> Your objective:
Transcribe the entries below exactly.

> Data provided:
Computed properties of SrAl2Se4 (P4/nbm)

SrAl2Se4 was built from SrAl2Te4 (P4/nbm; itself a constructed crystal) by replacing Te by Se.

Our DFT code relaxed the cell in PBEsol, with our DFT code's soft PAW datasets, plane waves to 420 eV, Gaussian smearing of 0.02 eV. That geometry also served for the hybrid HSE06 (our DFT code). A copy was also relaxed with the machine-learned potential MACE-MPA-0+D3(BJ).

Computing times, on virtual CPUs of a shared AMD EPYC server
Method | k-points | One run
PBEsol (our DFT code) | 4×4×4 | 31 s on 1 CPU
r2SCAN (our DFT code) | 4×4×4 | 57 s on 1 CPU
mTASK (VASP) | 4×4×4 | not given
HSE06 (our DFT code) | 2×2×2 | 55 s on 1 CPU
LC-ωPBE (our DFT code) | 2×2×2 | 98 s on 1 CPU
MACE-MPA-0+D3(BJ) | n/a | under 1 s on 1 CPU
One run is the wall time to compute the 14-atom cell from scratch, at fixed geometry with those k-points, plus any analysis of its bands, orbitals and charges, which differs between methods.

{"space_group": "P4/nbm (No. 125, origin choice 1)", "abc_angstrom": [7.664, 7.664, 6.167], "angles": [90, 90, 90], "sites": [["Al", "2c", 0, 0.5, 0], ["Al", "2d", 0, 0.5, 0.5], ["Sr", "2a", 0, 0, 0], ["Se", "8m", 0.1704, 0.3296, 0.2487]]}

Band gap (eV): PBEsol gives 2.67, HSE06 gives 3.68
Formation energy (eV/atom): PBEsol gives −1.253, MACE-MPA-0+D3(BJ) gives −1.292
Volume per atom (Å³): PBEsol gives 25.87, MACE-MPA-0+D3(BJ) gives 26.06
Mean static permittivity: PBEsol gives 9.6

In PBEsol the gap is indirect; the valence edge is mainly Se p; the conduction edge is mainly Al s and Se p. LC-ωPBE typically makes a semiconductor's gap 4.5 eV too wide. The hybrid LC-ωPBE in our DFT code disagrees on the band gap, giving 8.48 eV. mTASK in the program VASP disagrees on the band gap, giving 4.71 eV.

A sample of this composition has been made, with a cell that fits Cccm (Klee et al., 1978).

At 0 K, PBEsol finds no imaginary vibration at the zone centre.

Computed properties of In2AuSn (P3m1)

In2AuSn was derived from Ag2CuSn (P3m1; itself made from Ag3Sn by substitution) by replacing Ag by In, then replacing Cu by Au.

How was it computed?
VASP relaxed the cell in PBE, with PBE PAW potentials (In_d, Sn_d, Au), a 500 eV cutoff, Gaussian smearing of 0.1 eV. A copy was also relaxed with the machine-learned potential SevenNet-l3i5.

Computing times, on virtual CPUs of a shared server
Method | k-points | One run
PBE (VASP) | 13×13×4 | 3.7 min on 1 CPU
SCAN (VASP) | 13×13×4 | 10 min on 8 CPUs
SevenNet-l3i5 | n/a | under 1 s on 1 CPU
One run is the wall time to compute the 4-atom cell from scratch, at fixed geometry with those k-points, plus any analysis of its bands, orbitals and charges, which differs between methods.

A machine-learned potential finds that this structure, once disturbed, distorts and gains at least 27 meV per atom. The density of states is a broadened average over interpolated bands, and can be 20% or more from the value at the Fermi level itself. The Fermi velocity is from interpolated bands, which at times puts it 10 to 20% too low.

Where are the atoms?
The crystal is trigonal (P3m1). Its primitive cell in POSCAR format:
In2AuSn
1.0
3.6209 0 0
-1.8105 3.1358 0
0 0 9.1416
Au In Sn
1 2 1
Direct
0 0 0.2506
0.3333 0.6667 0.4671
0 0 0.7473
0.3333 0.6667 0.0349

What does the calculation predict?
Method | Formation energy (eV/atom) | Volume per atom (Å³) | Density of states at E_F (states/eV per atom) | Mean Fermi velocity (10⁵ m/s)
PBE | −0.042 | 25.95 | 0.49 | 8.8
SevenNet-l3i5 | −0.047 | 26.01 | n/a | n/a

It has no band gap in PBE. With 17×17×6 k-points in place of 13×13×4, PBE gives a mean Fermi velocity of 9.7 × 10⁵ m/s.

What is known of its stability?
At 0 K, SevenNet-l3i5 finds almost no stiffness against one strain.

> The answer:
Computed properties of SrAl2Se4 (P4/nbm)

SrAl2Se4 was built from SrAl2Te4 (P4/nbm; itself a constructed crystal) by replacing Te by Se.

Our DFT code relaxed the cell in PBEsol, with our DFT code's soft PAW datasets, plane waves to 420 eV, Gaussian smearing of 0.02 eV. That geometry also served for the hybrid HSE06 (our DFT code). A copy was also relaxed with the machine-learned potential MACE-MPA-0+D3(BJ).

Computing times, on virtual CPUs of a shared AMD EPYC server
Method | k-points | One run
PBEsol (our DFT code) | 4×4×4 | 31 s on 1 CPU
r2SCAN (our DFT code) | 4×4×4 | 57 s on 1 CPU
mTASK (VASP) | 4×4×4 | not given
HSE06 (our DFT code) | 2×2×2 | 55 s on 1 CPU
LC-ωPBE (our DFT code) | 2×2×2 | 98 s on 1 CPU
MACE-MPA-0+D3(BJ) | n/a | under 1 s on 1 CPU
One run is the wall time to compute the 14-atom cell from scratch, at fixed geometry with those k-points, plus any analysis of its bands, orbitals and charges, which differs between methods.

{"space_group": "P4/nbm (No. 125, origin choice 1)", "abc_angstrom": [7.664, 7.664, 6.167], "angles": [90, 90, 90], "sites": [["Al", "2c", 0, 0.5, 0], ["Al", "2d", 0, 0.5, 0.5], ["Sr", "2a", 0, 0, 0], ["Se", "8m", 0.1704, 0.3296, 0.2487]]}

Band gap (eV): PBEsol gives 2.67, HSE06 gives 3.68
Formation energy (eV/atom): PBEsol gives −1.253, MACE-MPA-0+D3(BJ) gives −1.292
Volume per atom (Å³): PBEsol gives 25.87, MACE-MPA-0+D3(BJ) gives 26.06
Mean static permittivity: PBEsol gives 9.6

In PBEsol the gap is indirect; the valence edge is mainly Se p; the conduction edge is mainly Al s and Se p. LC-ωPBE typically makes a semiconductor's gap 4.5 eV too wide. The hybrid LC-ωPBE in our DFT code disagrees on the band gap, giving 8.48 eV. mTASK in the program VASP disagrees on the band gap, giving 4.71 eV.

A sample of this composition has been made, with a cell that fits Cccm (Klee et al., 1978).

At 0 K, PBEsol finds no imaginary vibration at the zone centre.

Computed properties of In2AuSn (P3m1)

In2AuSn was derived from Ag2CuSn (P3m1; itself made from Ag3Sn by substitution) by replacing Ag by In, then replacing Cu by Au.

How was it computed?
VASP relaxed the cell in PBE, with PBE PAW potentials (In_d, Sn_d, Au), a 500 eV cutoff, Gaussian smearing of 0.1 eV. A copy was also relaxed with the machine-learned potential SevenNet-l3i5.

Computing times, on virtual CPUs of a shared server
Method | k-points | One run
PBE (VASP) | 13×13×4 | 3.7 min on 1 CPU
SCAN (VASP) | 13×13×4 | 10 min on 8 CPUs
SevenNet-l3i5 | n/a | under 1 s on 1 CPU
One run is the wall time to compute the 4-atom cell from scratch, at fixed geometry with those k-points, plus any analysis of its bands, orbitals and charges, which differs between methods.

A machine-learned potential finds that this structure, once disturbed, distorts and gains at least 27 meV per atom. The density of states is a broadened average over interpolated bands, and can be 20% or more from the value at the Fermi level itself. The Fermi velocity is from interpolated bands, which at times puts it 10 to 20% too low.

Where are the atoms?
The crystal is trigonal (P3m1). Its primitive cell in POSCAR format:
In2AuSn
1.0
3.6209 0 0
-1.8105 3.1358 0
0 0 9.1416
Au In Sn
1 2 1
Direct
0 0 0.2506
0.3333 0.6667 0.4671
0 0 0.7473
0.3333 0.6667 0.0349

What does the calculation predict?
Method | Formation energy (eV/atom) | Volume per atom (Å³) | Density of states at E_F (states/eV per atom) | Mean Fermi velocity (10⁵ m/s)
PBE | −0.042 | 25.95 | 0.49 | 8.8
SevenNet-l3i5 | −0.047 | 26.01 | n/a | n/a

It has no band gap in PBE. With 17×17×6 k-points in place of 13×13×4, PBE gives a mean Fermi velocity of 9.7 × 10⁵ m/s.

What is known of its stability?
At 0 K, SevenNet-l3i5 finds almost no stiffness against one strain.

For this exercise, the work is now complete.